Introducing park and ride facilities and parking standards
As part of its efforts to achieve a modal shift in favour of public transport and a better use of public space, Nantes introduced a parking policy and city-centre access restrictions.
Implementing sustainable mobility
In response to high volumes of traffic in the centre of Nantes, the measure was designed to improve mobility management in order to achieve a balance between the various modes of transport, ensure user-friendly and safe spaces for pedestrians, give priority to public transport vehicles and reduce congestion and pollution. The city also needed to tackle the problem of illegal parking: cars regularly blocked pavements obliging pedestrians to step into the road; and commuters occupied parking spaces needed by service vehicles or residents in the city centre.
A parking policy is an effective tool by which local transport authorities can regulate urban mobility. The objectives were to:
- create car-free public spaces;
- enhance access to the city centre for visitors and discourage commuters from using cars; and
- allow city-centre residents to park their cars more easily near their homes, thus increasing their use of alternative modes of transportation within the city.
Access management was designed to promote the use of park and ride facilities among commuters by:
- extending the time-limited on-street paid parking zone in the city centre;
- reinforcing controls against illegal parking;
- introducing new on-street parking fees favouring residents and visitors; and
- developing park and ride facilities along tramlines to encourage commuters to use public transport, thus reducing the number of cars and demand for parking in the city centre.
Parking standards were also introduced for new buildings that are well connected to the public transport network in order to reduce the number of private parking spaces.

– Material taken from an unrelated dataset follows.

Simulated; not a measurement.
{"formula": "TlSnAsTe3", "space_group": "P2_1/m", "property": "Mössbauer parameters", "of": {"nucleus": "119Sn"}, "method": {"name": "r²SCAN+rVV10", "program": "dft", "known_error": "In our tests its isomer shifts missed 27 measured ones by 0.12 mm/s on average, and its splittings were typically a quarter off, and too large for tin(II)."}, "notes": ["The parameters are for atoms at rest. Velocities are for the γ ray of 23.87 keV. The splitting has the sign of eQVzz, for the excited level's tabulated quadrupole moment Q of −132 mb (Stone, IAEA, INDC(NDS)-0833, 2021).", "The isomer shift is against CaSnO₃ or SnO₂, from the density at the nucleus by a straight line that is fitted to the measured shifts of 27 sites. How well it ranks similar crystals hasn't been tested.", "Spin–orbit coupling is left out, which can move the gradients at and beside Tl, Sn and Te. In our tests it moved some heavy elements' by next to nothing, and Bi's in Bi₂Se₃ by over half.", "Where the asymmetry is near 1, the signs and Vzz's axis say little."], "structure": {"cell": {"a": 8.533, "b": 4.305, "c": 11.272, "beta": 105.37}, "sites": [["Tl", "2e", 0.2255, 0.25, 0.2913], ["Sn", "2e", 0.6253, 0.25, 0.149], ["As", "2e", 0.139, 0.25, 0.5645], ["Te", "2e", 0.0977, 0.25, 0.7846], ["Te", "2e", 0.6379, 0.25, 0.8837], ["Te", "2e", 0.6597, 0.25, 0.433]], "relaxed_in": "r²SCAN+rVV10", "starting_structure": "a calculated one from the Alexandria database"}, "values": {"sites": {"Sn": {"isomer_shift_mm_per_s": 3.22, "quadrupole_splitting_mm_per_s": -0.08, "Vzz_1e21_V_per_m2": 0.89, "asymmetry": 0.89, "Vzz_axis": "at 49° to its shortest bond (to Te)"}}}, "ground_state": {"method": "r²SCAN+rVV10", "program": "dft", "energy_above_hull_meV_per_atom": 58, "magnetic_order": "none"}, "notes_on_the_results": {"notes": ["By Löwdin's projections, Sn's valence shell holds 1.80 s and 2.02 p electrons, of which the p orbital along the axis of Vzz holds 0.66 electrons, and the two across it 0.68 each on average. These counts move charge from anions to cations, so they compare only between sites with like neighbours, and to about 0.03 electron. In our tests an imbalance of under 0.2 electron followed the gradient poorly. In a few test crystals an s electron was worth about +3.6 mm/s of shift, and a p electron −0.4."]}, "run_times": {"this_property": ["r²SCAN+rVV10 single point with electric field gradients, 2 runs (12 atoms): 29 s (240 k-points) and 52 s (480 k-points) on 16 vCPUs (Intel Xeon).", "r²SCAN+rVV10 single point (12 atoms, 240 k-points): 39 s on 16 vCPUs (Intel Xeon).", "Together these used 32 vCPU-minutes."]}}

In 2003, the Nantes–Vertou railway link opened with park and ride facilities at the Vertou, Frene Rond and Pas Enchantes stations offering a total of 372 parking spaces. The Vertou park and ride was then extended with 100 new parking spaces.
In 2004, a new park and ride facility opened in Orvault-Morliere in connection with the extension of tram number 3. In 2005, several more facilities were opened: 460 parking spaces in the southeast area of the city (along the new priority bus route); 170 parking spaces in the southwest area of the city (tram 2); and 155 parking spaces for people using the Nantes–Trentemoult river shuttle. This meant a total of 5,803 parking spaces in 39 park and ride facilities in 2011.

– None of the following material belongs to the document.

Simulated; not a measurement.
{"formula": "MnRhPd2", "space_group": "P4/mmm", "property": "altermagnetism and spin splitting", "method": {"name": "r²SCAN", "program": "dft", "known_error": "Its classing of a given order agreed with a second analysis for all 137 antiferromagnets in our tests, so it is as sure as the calculated order and structure."}, "notes": ["The remaining notes are on the crystal's structure and ground state.", "r²SCAN can give a metal moments that are too large, or that the real one lacks, and can choose the wrong order."], "structure": {"cell": {"a": 3.855, "c": 3.893}, "sites": [["Mn", "1a", 0, 0, 0], ["Rh", "1c", 0.5, 0.5, 0], ["Pd", "2e", 0, 0.5, 0.5]], "relaxed_in": "r²SCAN", "starting_structure": "a calculated one from the Alexandria database"}, "values": {"is_altermagnet": false, "largest_spin_moment_within_a_sphere_μB": 4.06}, "ground_state": {"method": "r²SCAN", "program": "dft", "energy_above_hull_meV_per_atom": 100, "magnetic_order": "antiferromagnetic"}, "notes_on_the_results": {"notes": ["In the calculated order, spins are parallel out to 3.86 Å, and opposed in all of the Mn–Mn pairs at 3.89 Å and in none at 5.45 Å. The real crystal's pattern can be another.", "It isn't an altermagnet, since a translation takes one spin's atoms to the other's, which makes the two spins' bands the same at every k-point. None of the orders that were searched is one."]}}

Nantes produced a guide to the improved parking facilities in the suburban and central areas of the city, which was widely distributed.
The measure improved the flow of traffic in the city, allowing visitors (service and delivery vehicles) to find a parking space more quickly without having to drive around looking for one. It also enhanced the quality of the city’s public spaces by eliminating illegal parking.
With the reduction of long-stay parking demand and the resulting removal of on-street parking spaces, pedestrian areas could be enlarged and cycle lanes and bus corridors developed.
The rate of occupancy of the park and ride facilities shows a rapid progression. Some of the facilities were overcrowded in their first week of operation and required immediate extension. However, traffic levels in the city remain high because of the big supply of private car parks provided by the main employers in the city centre. This can be tackled by increasing their awareness through company mobility plans.